Wilson County FCA director Tim Bryant highlighted successes of the past school year, which included more than 3,000 students who attended FCA meetings at their respective schools.
Bryant said 82 students recommitted their life to Christ, while 45 students made professions of their faith.
The Wilson County FCA served more than 600 students daily and provided more than 400 Bibles. About 50 volunteers worked with the organization to help with the group’s second annual golf tournament and summer sports camp.
Bryant said more than 150 Wilson County students attended FCA leadership and team camps.
The event featured a question-and-answer segment with former Vanderbilt University basketball great Shan Foster and recent Belmont University graduate Taylor Barnette.
Foster, Vanderbilt’s all-time leading scorer, shared personal tales of his past and his journey to his current position as the director of MEND for the YWCA of Nashville and Middle Tennessee, which is a prevention initiative dedicated to ending violence against women and girls.
Barnette shared his story on his journey from the University of Virginia’s basketball program to overcoming his own doubts while finishing his career at Belmont University.
Longtime Nashville radio personality George Plaster, who currently serves as the associate athletic director for marketing at Belmont, moderated the segment and asked Foster about his 42-point performance on senior night in 2008.
“I wanted this particular game to be my way of saying, ‘Thank you.’ That’s really the only thing. I didn’t care about how many points. I just wanted my performance to say to the Vanderbilt community, ‘Thank you,’” said Foster, a Louisiana native, who said the Nashville community embraced him and helped him after Hurricane Katrina ravaged his home state.
Foster said he prayed at the beginning of the day for a proper sendoff for the home crowd, which seemed in doubt after a six-point first-half performance, but said it all worked out in the end.
Plaster asked Barnette to discuss his game-winning three-pointer in the 2015 Ohio Valley Conference Tournament Finals, which sent the Bruins to the NCAA Tournament.
“It has way more significance than just the shot going through the net with me,” said Barnette, who said he thought he committed the losing turnover moments before.
Barnette said words of encouragement from his teammate, senior Reece Chamberlain, and head coach Rick Byrd helped propel him to hit the game-winning shot.
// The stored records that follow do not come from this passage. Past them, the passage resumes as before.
Machine-learning estimates for possibly hypothetical materials:

[ML-r2SCAN+rVV10 with HSE06 band edges] triclinic As2S3 (arsenious sulfide) in P-1, N substituting for S (remark: further charges may be stable): transition level above valence band (0/-1) = 0.84 eV
[ML-HSE] trigonal BiSnSbO6 in P-31c, Sn on the Sb site (remark: further charges may be stable): transition level above valence band (0/-1) = 0.00 eV
[ML-HSE] tetragonal AgZn2InTe4 in I-42m, Li substituting for Zn (remark: further charges may be stable): transition level above valence band (0/-1) = 0.04 eV
[ML-DD-RSH-CAM] tetragonal NaBeP in P4/nmm, P monovacancy (remark: further charges may be stable): transition level above valence band (0/-1) = 2.28 eV
[ML-r2SCAN with HSE06 band edges] Cu2MgSnS4 in I-42m, Li on Mg's site (remark: further charges may be stable): transition level above valence band (0/-1) = 0.08 eV
[ML-r2SCAN with HSE06 band edges] In3Al8AsP12 in P1, V on As's site (remark: further charges may be stable): transition level above valence band (0/-1) = 1.01 eV
[ML-r2SCAN with HSE06 band edges] rhombohedral LaAc3Al4O12 in R-3m, N substituting for O (remark: further charges may be stable): transition level above valence band (0/-1) = 1.99 eV
[ML-DD-RSH-CAM] monoclinic Cu2ZnSiTeS3 in Cm, Li substituting for Zn (remark: further charges may be stable): transition level above valence band (0/-1) = 0.10 eV
[ML-HSE] monoclinic CaIn2Si2O8 in P21/c, N substituting for O (remark: further charges may be stable): transition level above valence band (0/-1) = 2.70 eV
[ML-r2SCAN with HSE06 band edges] cubic Ag3Sn2Ge3P6 in I-43m, Si substituting for P (remark: further charges may be stable): transition level above valence band (0/-1) = 0.02 eV
[ML-r2SCAN with HSE06 band edges] orthorhombic BaZn2As2 in Pnma, K substituting for Ba (remark: further charges may be stable): transition level above valence band (0/-1) = 0.03 eV
[ML-r2SCAN with HSE06 band edges] tetragonal AgGaSe2 (silver selenogallate) in I-42d, Ga on the Se site (remark: further charges may be stable): transition level above valence band (0/-1) = 1.17 eV
[ML-r2SCAN with HSE06 band edges] monoclinic Ge2SiO6 in C2/c, Ga substituting for Ge (remark: further charges may be stable): transition level above valence band (0/-1) = 2.27 eV
[ML-r2SCAN with HSE06 band edges] hexagonal Al2Te3 (dialuminum tritelluride) in P61, Te on the Al site (remark: further charges may be stable): transition level above valence band (0/-1) = 0.76 eV
[ML-HSE] monoclinic ordered GeSe0.875S0.125 in Cc, native S interstitial (remark: further charges may be stable): transition level above valence band (0/-1) = 0.89 eV
[ML-HSE] Be5Te3Se2 in I-4m2, N on Te's site (remark: further charges may be stable): transition level above valence band (0/-1) = 0.07 eV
Surrogate-model predictions for possibly hypothetical materials.

## In0.3125Al0.25Ga0.4375As/In0.4375Al0.5625As on InP(001)
ML-HSE06 + spin-orbit coupling results
remark: this method failed a lab check
ΔEc (In0.4375Al0.5625As relative to In0.3125Al0.25Ga0.4375As): 0.28 eV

amorphous As65Al35 oxynitride with 32% N was studied in ML-r2SCAN (remark: a learned potential made the glass), where its predicted band gap including tail states equals 2.66 eV.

formula; symmetry; system; method; remark; result
CaTi2O4(001) [Cmcm] on an Ag2ZnSiS4(010) [Pc] substrate; -; -; ML-r2SCAN+rVV10 with HSE06 band edges; this method failed a lab check; n-type Schottky barrier height 0.6 eV
Cu3V; P63/mmc; -; ML-r2SCAN; -; ρ(300 K) 39 μΩ-cm
RbMg2InSe4; Cm; -; ML-r2SCAN+rVV10; -; electron effective mass m* 0.25 m_0
Ti3AlB4C2; P63/mmc; (10-17) surface; ML-r2SCAN; -; surface formation energy 2.6 J m-2
ScRu on H-terminated diamond(001); -; -; ML-r2SCAN with HSE06 band edges; this method failed a lab check; n-type Schottky barrier height 4.2 eV
As32Ge12In16Te40 glass; -; -; ML-r2SCAN+rVV10; a learned potential made the glass; energy of formation ΔEf 0.0 eV atom⁻¹
CsMgNpTe3; Cmcm; -; ML-r2SCAN+rVV10; -; effective hole mass 1.1 m_0
In2Ag2SbAu; Pm; neutral Sb vacancy (VSb), Sb-rich limit; ML-r2SCAN; -; E_form 1.1 eV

{"compound": "amorphous Si-Ta-O-N (cation ratio Si:Ta = 65:35, N/(N+O) = 0.17)", "method": "an ML model of a learned potential", "mass per unit volume [g/cm3]": 4.15}
{"compound": "Mn4ZnInC2", "space_group": "P-6m2, #187", "method": "ML-r2SCAN", "unscreened plasma frequency ω_p from the r²SCAN functional [eV]": 2.37}
{"compound": "Sr3Al2O6", "space_group": "Pa-3, #205", "method": "ML-r2SCAN+rVV10", "B_0 [GPa]": 98}
{"compound": "amorphous Ga–Si–Te–S (7 at.% Ga, 16 at.% Si, 43 at.% Te and 34 at.% S)", "method": "an ML model of a learned potential", "mass per unit volume [g/cm3]": 3.81}
{"compound": "ZrSiS/WSe2 monolayer junction", "method": "ML-r2SCAN+rVV10 with HSE06 band edges", "remark": "this method failed a lab check", "Schottky barrier Φ_n [eV]": 1.35}
{"compound": "amorphous AlSiYOx (Al:Si:Y = 53:24:23)", "method": "ML-r2SCAN+rVV10", "remark": "a learned potential made the glass", "formation energy per atom (E_form) [eV atom⁻¹]": -3.31}
{"compound": "H5C4BrN2O5", "space_group": "Cmc21", "method": "ML-r2SCAN", "hole mass [m_e]": 5.0}
{"compound": "(021)-oriented YPdHf2 surface", "space_group": "Cmcm, #63", "method": "ML-r2SCAN", "WF [eV]": 3.38}
{"compound": "BiBO3", "space_group": "P2_1/c, #14", "method": "ML-r2SCAN, quasi-harmonic to first order", "α_V/3 at room temperature (r2SCAN) [×10⁻⁶ K⁻¹]": 8.0}
{"compound": "Ca2CuZn2P3", "space_group": "P6_3/mmc, #194", "system": "Ni_Cu center, in the growth regime where the defect forms most readily", "method": "ML-r2SCAN with HSE06 band edges", "remark": "further charges may be stable", "midgap formation energy [eV]": 0.42}
{"compound": "cubic Rb3AuO(110) grown on orthorhombic GeSe(001)", "method": "ML-r2SCAN+rVV10", "remark": "this method failed a lab check", "W_sep [J m⁻²]": 0.39}
{"compound": "SrLaMnBiO6", "space_group": "Pc, #7", "method": "ML-r2SCAN+U", "electron band mass [m_e]": 0.89}
{"compound": "NiGe/CdZnTe2(110) interface", "method": "ML-r2SCAN", "interfacial energy γ [J m⁻²]": 1.14}
{"compound": "β-(Al0.625Ga0.375)2O3/β-(Al0.375Ga0.625)2O3 heterojunction, strained to β-Ga2O3 (001)", "method": "an ML model of a dielectric-dependent hybrid + SOC", "remark": "this method failed a lab check", "hole barrier from β-Al1.25Ga0.75O3 into β-Al0.75Ga1.25O3 [eV]": -0.14}
{"compound": "FeCo7Rh2", "space_group": "P-1, #2", "method": "ML-r2SCAN", "plasma frequency [eV]": 5.25}
{"compound": "(100)-oriented Ca2C surface", "space_group": "Pnma, #62", "system": "from the bulk band edges", "method": "ML-HSE06", "E_vac − E_VBM [eV]": 2.62}
{"compound": "Fe9(AsO4)8", "space_group": "P-1", "method": "ML-r2SCAN+U", "predicted band gap [eV]": 0.99}
{"compound": "Ga3Sn5", "space_group": "P4/mmm, #123", "method": "ML-r2SCAN", "unscreened plasma frequency ω_p from the r²SCAN functional [eV]": 9.34}
{"compound": "Ge6PdSn", "space_group": "Amm2, #38", "method": "ML-r2SCAN", "rigidity modulus [GPa]": 35.2}
{"compound": "HoInS3", "space_group": "Cmc2_1, #36", "system": "Sc_Ho center", "method": "ML-r2SCAN+rVV10 with HSE06 band edges", "remark": "further charges may be stable; 4f levels left out", "transition level ε(+1/0) measured from the VBM [eV]": 0.01}
{"compound": "tetragonal Sr2TiO4(001)/rhombohedral NaTlO2(10-14) heterointerface", "method": "ML-r2SCAN+rVV10 with HSE06 band edges", "hole barrier from Sr2TiO4 into NaTlO2 [eV]": 0.25}
{"compound": "(31-3)-oriented CuCd2InSb4 surface", "space_group": "Cm, #8", "method": "ML-RPBE", "surface energy γ [J m⁻²]": 0.18}
{"compound": "Y3Rh2Pd3", "space_group": "P-62m", "method": "ML-r2SCAN", "B_0 [GPa]": 117}
{"compound": "ThSnTeO6", "space_group": "P312, #149", "method": "ML-r2SCAN", "high-frequency dielectric constant": 4.65}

Estimates from a network trained on simulations for known or invented materials (not calculations).

With ML-DFT-r2SCAN, we obtain for MgCuP [Pnma] a widest phonon gap of 3 cm-1. With ML-r2SCAN+rVV10, we obtain for TlSbOCl4 [C2] a widest phonon gap of 213 cm-1. With ML-DFT-r2SCAN, we obtain for NdIn3(BO3)4 [C2/c] a widest phonon gap of 219 cm-1. Calculations on tungsten oxytetrabromide [I4] with ML-r2SCAN+rVV10 yield a widest phonon gap of 306 cm-1. Calculations on Co10Si6Rh5 [Fmm2] with ML-DFT-r2SCAN yield a widest phonon gap of 17 cm-1. With ML-DFT-r2SCAN, we obtain for BaRaSb2F14 [Cc] a widest phonon gap of 115 cm-1. Calculations on NiCoPbF6 [P42nm] with ML-r2SCAN+U yield a widest phonon gap of 11 cm-1. With ML-r2SCAN+U, we obtain for ZnIn2WF6 [Fm-3m] a widest phonon gap of 69 cm-1. With ML-DFT-r2SCAN, we obtain for K3ScHf2O7 [P63/mmc] a widest phonon gap of 34 cm-1. With ML-DFT-r2SCAN, we obtain for Ca3ZnS4 [P2/c] a widest phonon gap of 0 cm-1. With ML-DFT-r2SCAN, we obtain for CsK2ZnH5 [I4/mcm] a widest phonon gap of 568 cm-1. Calculations on EuGa2O4 [Pbcn] with ML-DFT-r2SCAN yield a widest phonon gap of 37 cm-1. Calculations on MgZn4Se5 [P3m1] with ML-r2SCAN+rVV10 yield a widest phonon gap of 55 cm-1. Calculations on RbTlF4 [Pbcm] with ML-DFT-r2SCAN yield a widest phonon gap of 36 cm-1. Calculations on IrPd6SeCl14 [P3] with ML-r2SCAN+U+rVV10 yield a widest phonon gap of 28 cm-1. With ML-r2SCAN+rVV10, we obtain for CuCrSnS4 [Imma] a widest phonon gap of 4 cm-1.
According to ML-hybrid DFT (HSE06), Sr3F5Cl (C2/c) has a predicted band gap of 7.8 eV. At the ML-hybrid DFT (HSE06) level, Mn15H15FCuN3 (Cmc21) shows a predicted band gap of 0.9 eV. At the ML-hybrid DFT (HSE06) level, Ca2NiSi (Amm2) shows a predicted band gap of 0.0 eV. According to ML-hybrid DFT (HSE06), SrMn(SeO4)2 (R-3) has a predicted band gap of 4.0 eV. According to ML-PBE0, Ba3Si6O7(CBr2)2Br4 (P1) has a predicted band gap of 5.8 eV. At the ML-hybrid DFT (HSE06) level, La24V7AsO56 (Fmm2) shows a predicted band gap of 4.5 eV. At the ML-hybrid DFT (HSE06) level, AlV4Ga3O16 (C2/c) shows a predicted band gap of 4.4 eV. At the ML-hybrid DFT (HSE06) level, AgLi4NbO5 (P-1) shows a predicted band gap of 3.8 eV. At the ML-hybrid DFT (HSE06) level, Lu3Au2In3 (P63/mmc) shows a predicted band gap of 0.0 eV. At the ML-hybrid DFT (HSE06) level, ZrSnF6 (C2) shows a predicted band gap of 5.5 eV. According to ML-hybrid DFT (HSE06), Cr2Cl5 (P21/m) has a predicted band gap of 1.2 eV. According to ML-hybrid DFT (HSE06), RbZn2Sn3GeAs7 (P-43m) has a predicted band gap of 0.2 eV. At the ML-hybrid DFT (HSE06) level, Ca5O4(OH)2 (P-3m1) shows a predicted band gap of 5.5 eV. At the ML-hybrid DFT (HSE06) level, gadolinium oxynitrate (Pcca) shows a predicted band gap of 4.8 eV. At the ML-hybrid DFT (HSE06) level, BaMg2Ta3NbAs2O18 (P-1) shows a predicted band gap of 4.7 eV. According to ML-hybrid DFT (HSE06), Y2CdSe4 (Fd-3m) has a predicted band gap of 1.4 eV.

Estimates, from a fitted model

Table. ML-estimated fundamental gap [electronvolts].
Ru0.9Pd0.1S2, 1.2
Ge0.52TeAl0.48, 1.2
Ca3Te2Se, 3.6
Ba0.8Cd0.2Ga4Se7, 2.7
Si0.04Ge0.96, 0.76
NbAg3S4, 2.4
K4PbSe3.6S0.4HO0.5, 1.6
FeMnO3, 1.5
HgBrF, 3.0
Nd3W0.3Mo0.7Cl3O6, 3.2
Ca2CdSeO6, 3.9
AsSeOs, 1.0
KMoI3, 1.7
H22I6O10Sn, 3.2
Ba3MgS9Ta2, 1.6
NaCeSe3, 1.6
Y0.99In0.01O0.7H1.6, 2.2
LiY3Sb4P3O18, 4.0
Zn0.95Ga0.05O, 3.3
La0.3Gd0.7H3, 2.3
LaAgCd0.8Zn0.2P2, 0.9
Cs2PdO8, 2.0
Cs2SrSi3Te8, 1.7
CsAgNaS3 (Cmcm), 1.9
Tb4Ti(SO)4, 1.0
Cu1.72Zn1.16Sn0.99Se3.9Te0.1, 1.0
SmAgTe2, 1.1
Na3Cd12P3SeS20, 2.7
LiIn0.18W1.82O6, 3.6
HoCuO3, 1.4
KBaCO3F, 6.3
Bi5FeSi3S0.75O14.25, 2.4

Learned estimates of DFT results:

Ba2GdO6W in I4/mmm | ML-DFT-HSE06 | estimated electronic band gap: 0.96 eV
MgS3Sr2 in Pnma | ML-DFT-HSE06 | optical permittivity ε_opt: 4.34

Output of a DFT surrogate for materials that may not exist (not simulated directly)

| crystal | space group | functional | shear modulus [GPa] |
|---|---|---|---|
| ScAlNi<sub>4</sub>Ge<sub>2</sub>Rh<sub>2</sub> | No. 156 | ML-DFT-r2SCAN | 60 |
| KFeTiO4 | Imma | ML-r²SCAN+U | 54 |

A fitted model's guesses (not simulated directly)

crystal  symmetry  case  functional  remark  result
junction between KNbO3 and PbHfO3 on a (001) SrZr0.5Sn0.5O3 substrate  -  -  an ML model of a dielectric-dependent hybrid + SOC  this method failed a lab check  VBO (first layer relative to the second layer) -0.53 eV
junction between SrGeO3 and KNb0.25Ta0.75O3 on a (001) GdScO3 substrate  -  -  an ML model of a dielectric-dependent hybrid + SOC  this method failed a lab check  CBO (second layer relative to the first layer) 0.98 eV
Mn2AuC  P6_3/mmc, #194  -  ML-DFT-PBEsol  -  modulus of elasticity in shear 80 GPa
non-crystalline scandium strontium silicon oxide (Sc0.6Sr0.23Si0.17O1.47)  -  -  an ML model of a learned potential  -  ρ 3.79 g/cm³
BaUO2(AsO4)F  P2_1/c, #14  -  ML-DFT (r2SCAN)  -  bulk modulus 53 GPa
junction between Ga0.6875In0.3125Sb and Al0.0625In0.9375P on a (001) Zn0.5625Cd0.4375Se substrate  -  -  ML-HSE06 + SOC  this method failed a lab check  CBO (second layer relative to the first layer) -0.25 eV
BaSiO3(001) covered by ZrTe2(0001)  -  -  ML-r2SCAN+rVV10  this method failed a lab check  work of separation W_sep 0.29 J/m^2
KGa12C8Bi8  P6_3/mmc, #194  (20-21) face  ML-DFT (r2SCAN)  -  γ_surf 0.56 J/m^2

Task: estimate the ML-r2SCAN+D3 result for amorphous Sb26As13Se61 (remark: a learned potential made the glass).
Answer: estimated band gap excluding tail states 1.42 eV

Q: What does ML-r2SCAN give for the (130) W$_2$Mo$_3$Si$_3$ surface (Ibam, No. 72)?
A: The E$_{surf}$ is 2.61 J m-2.

Task: estimate the ML-r2SCAN result for the crystalline PtRe/amorphous HfSiO$_4$ interface, with 4.5 O/nm² at the interface (remark: a learned potential made the glass; this method failed a lab check).
Answer: effective work function of the metal on the dielectric 5.73 eV

Task: estimate the ML-r2SCAN with HSE06 band edges result for a chromium-for-germanium substitution ($\mathrm{Cr_{Ge}}$) in ZnGe$_2$P$_2$ (P$\bar{4}$, No. 81) (in the growth that favours it most) (remark: further charges may be stable).
Answer: defect formation energy at mid-gap 1.34 eV

Q: What does ML-r2SCAN give for ScFe$_3$Pd$_4$ (P4/mmm, No. 123)?
A: The plasma frequency is 4.60 eV.

Task: estimate the ML-r2SCAN result for the Bi$_3$Ti/amorphous SiO$_2$ interface (remark: a learned potential made the glass).
Answer: unrelaxed work of separation 0.04 J m-2

Q: What does ML-r2SCAN+rVV10 with HSE06 band edges give for Pt(001) on KCl(110) (rock salt structure)?
A: The E$_c$ − E$_F$ at the interface is 3.17 eV.

Q: What does ML-r2SCAN give for the (310) ScCe$_4$C$_5$ surface (I4/m, No. 87)?
A: The E$_{surf}$ is 0.90 J m-2.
Predictions of a model fitted to DFT for real and hypothetical materials

We ran ML-r2SCAN+rVV10 with HSE06 band edges on 1L-BiOCl in contact with Cd(0001) (remark: this method failed a lab check) and found that its E_c − E_F at the interface is -0.36 eV. We ran ML-r2SCAN+rVV10 with HSE06 band edges on 1L-GaS in contact with Re(10-10) (remark: this method failed a lab check) and found that its E_c − E_F at the interface is 0.89 eV. We ran ML-r2SCAN+rVV10 with HSE06 band edges on 1L-ZrNCl in contact with Ta(100) (remark: this method failed a lab check) and found that its E_c − E_F at the interface is -0.20 eV. When 1L-α-In2Se3 (tetrahedral In down) in contact with Co(10-10) is calculated with ML-r2SCAN+rVV10 with HSE06 band edges (remark: this method failed a lab check), the E_c − E_F at the interface is 0.20 eV. We ran ML-r2SCAN+rVV10 with HSE06 band edges on monolayer BiOI on ZrSiS (remark: this method failed a lab check) and found that its E_c − E_F at the interface is 0.03 eV. When monolayer PdS2 on VS2 is calculated with ML-r2SCAN+rVV10 with HSE06 band edges (remark: this method failed a lab check), the E_c − E_F at the interface is 1.44 eV. When 1L-InSe in contact with Sc(0001) is calculated with ML-r2SCAN+rVV10 with HSE06 band edges (remark: this method failed a lab check), the E_c − E_F at the interface is 0.91 eV. When monolayer WSSe (Se side down) on Ag(111) is calculated with ML-r2SCAN+rVV10 with HSE06 band edges (remark: this method failed a lab check), the E_c − E_F at the interface is 0.70 eV.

amorphous Hf66Nb34 oxide by ML-r2SCAN with HSE06's shift (remark: a learned potential made the glass; this method failed a lab check) => index of refraction at 633 nm 2.143
Sr14Ag7IrPd21Rh28 (P-4m2) by ML-DFT (r2SCAN) => rms band velocity at the Fermi level 2.89 ×10⁵ m/s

“Thinking back on it, I was in a time in life – over the next few days and weeks – where I was trying to do everything on my own. I said the right things. I’ve always been a Christian, but I really hadn’t surrendered everything in my life. I still wanted control,” said Barnette, who said his chance to redeem himself after the turnover is similar to God’s grace. “Every time I get asked about that shot, I’m reminded of God’s grace and I get to tell other people about it.”
Walter J. Baird Middle School FCA coach Angie Bruce and Watertown High School FCA coach Matt Bradshaw also discussed the organization’s impact at their schools. Walter J. Baird student Ethan Mallas and Lebanon High School student Alexandria Teamer also shared their thoughts on FCA.
“FCA has impacted my life so much because I am one that believes prayer should be in schools. They should have never taken prayer out of schools. Being a part of FCA allows students to be able to keep prayers in schools, if only for a few minutes,” Teamer said.
“I’m glad I had some great leaders including Tim Bryant to help me because it was my first year and I was one of the youngest ones there,” said Mallas, who said camp reminded him that every person is alive for a reason.